## Work item
Going by the passage on isopropylation of naphthalene below, explain why using aluminum chloride and similar Friedel-Crafts catalysts generally leads to loss of the catalyst and significant cost. Keep it to one or two sentences.

TECHNICAL FIELD

Isopropylation of naphthalene over solid supported perfluorinated sulfonic acid catalysts giving regioselectively β-isopropylnaphthalene.

BACKGROUND ART

The manufacture of β-naphthol, according to the Hock process, necessitates β-isopropylnaphthalene, which is subsequently oxidized to α-hydroxyperoxypropyl-2-naphthalene and treated with acid to undergo rearrangement-cleavage to give β-naphthol and acetone.

Preparation of β-isopropylnaphthalenes in solution is generally carried out by Friedel-Crafts type of alkylation processes using either Lewis acid halide catalysts, such as aluminum chloride, or over solid catalysts, such as supported phosphoric acid or aluminosilicates. All these reactions generally yield a mixture of α- and β-isopropylnaphthalene, which subsequently needs to be separated and/or further isomerized. Further, aluminum chloride and the like Friedel-Crafts catalysts form highly colored complexes with the products, which must be decomposed upon work-up, resulting generally in loss of the catalyst and significant cost.

## Available data
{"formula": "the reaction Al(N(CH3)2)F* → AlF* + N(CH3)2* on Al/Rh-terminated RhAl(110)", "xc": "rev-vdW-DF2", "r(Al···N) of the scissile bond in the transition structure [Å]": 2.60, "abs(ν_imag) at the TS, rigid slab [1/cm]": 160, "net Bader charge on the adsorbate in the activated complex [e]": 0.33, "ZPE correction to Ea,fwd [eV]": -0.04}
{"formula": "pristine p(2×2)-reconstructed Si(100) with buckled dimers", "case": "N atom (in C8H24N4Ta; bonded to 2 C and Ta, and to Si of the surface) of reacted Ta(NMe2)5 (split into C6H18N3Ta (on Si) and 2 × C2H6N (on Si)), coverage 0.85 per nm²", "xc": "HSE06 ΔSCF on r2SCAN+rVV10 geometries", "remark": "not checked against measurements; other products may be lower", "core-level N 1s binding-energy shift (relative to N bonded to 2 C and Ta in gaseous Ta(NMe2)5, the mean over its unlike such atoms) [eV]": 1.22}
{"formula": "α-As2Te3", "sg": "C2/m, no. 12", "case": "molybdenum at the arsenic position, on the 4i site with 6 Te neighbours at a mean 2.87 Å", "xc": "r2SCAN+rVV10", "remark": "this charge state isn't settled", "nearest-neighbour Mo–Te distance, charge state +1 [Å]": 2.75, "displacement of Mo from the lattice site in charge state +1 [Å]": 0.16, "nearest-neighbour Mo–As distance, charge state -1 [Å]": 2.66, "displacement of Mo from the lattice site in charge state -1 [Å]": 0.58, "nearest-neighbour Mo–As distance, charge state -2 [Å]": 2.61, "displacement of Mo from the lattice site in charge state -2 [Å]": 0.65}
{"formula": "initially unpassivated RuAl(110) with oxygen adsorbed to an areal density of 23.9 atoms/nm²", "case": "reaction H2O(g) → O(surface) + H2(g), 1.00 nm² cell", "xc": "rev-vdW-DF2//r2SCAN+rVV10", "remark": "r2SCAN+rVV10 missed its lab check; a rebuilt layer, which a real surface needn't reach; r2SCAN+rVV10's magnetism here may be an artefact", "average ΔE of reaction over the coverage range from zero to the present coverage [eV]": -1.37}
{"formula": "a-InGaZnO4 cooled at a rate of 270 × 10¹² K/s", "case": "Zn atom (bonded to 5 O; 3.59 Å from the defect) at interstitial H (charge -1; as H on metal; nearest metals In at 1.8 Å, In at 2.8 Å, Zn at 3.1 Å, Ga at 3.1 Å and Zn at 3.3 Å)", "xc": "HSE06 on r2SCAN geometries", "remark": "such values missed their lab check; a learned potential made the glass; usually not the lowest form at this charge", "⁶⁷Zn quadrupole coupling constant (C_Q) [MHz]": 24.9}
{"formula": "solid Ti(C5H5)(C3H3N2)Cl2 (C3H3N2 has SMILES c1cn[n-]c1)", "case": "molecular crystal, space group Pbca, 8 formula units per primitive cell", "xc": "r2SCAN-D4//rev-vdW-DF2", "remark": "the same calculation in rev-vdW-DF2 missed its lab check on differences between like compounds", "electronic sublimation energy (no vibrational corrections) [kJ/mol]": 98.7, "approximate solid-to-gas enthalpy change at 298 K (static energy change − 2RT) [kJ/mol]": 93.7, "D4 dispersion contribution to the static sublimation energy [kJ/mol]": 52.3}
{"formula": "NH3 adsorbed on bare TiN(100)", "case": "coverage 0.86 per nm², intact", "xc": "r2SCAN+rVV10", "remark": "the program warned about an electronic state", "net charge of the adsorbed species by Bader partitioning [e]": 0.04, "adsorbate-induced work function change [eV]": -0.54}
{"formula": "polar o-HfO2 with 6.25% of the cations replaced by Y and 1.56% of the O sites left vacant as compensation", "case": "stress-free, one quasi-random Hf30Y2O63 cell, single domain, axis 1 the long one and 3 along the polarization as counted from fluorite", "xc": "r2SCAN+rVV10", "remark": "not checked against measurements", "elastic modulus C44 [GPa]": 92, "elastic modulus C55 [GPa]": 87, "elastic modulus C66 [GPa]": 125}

## Solution to the problem
These catalysts form highly colored complexes with the products. The complexes must be decomposed upon work-up, which generally results in loss of the catalyst and significant cost.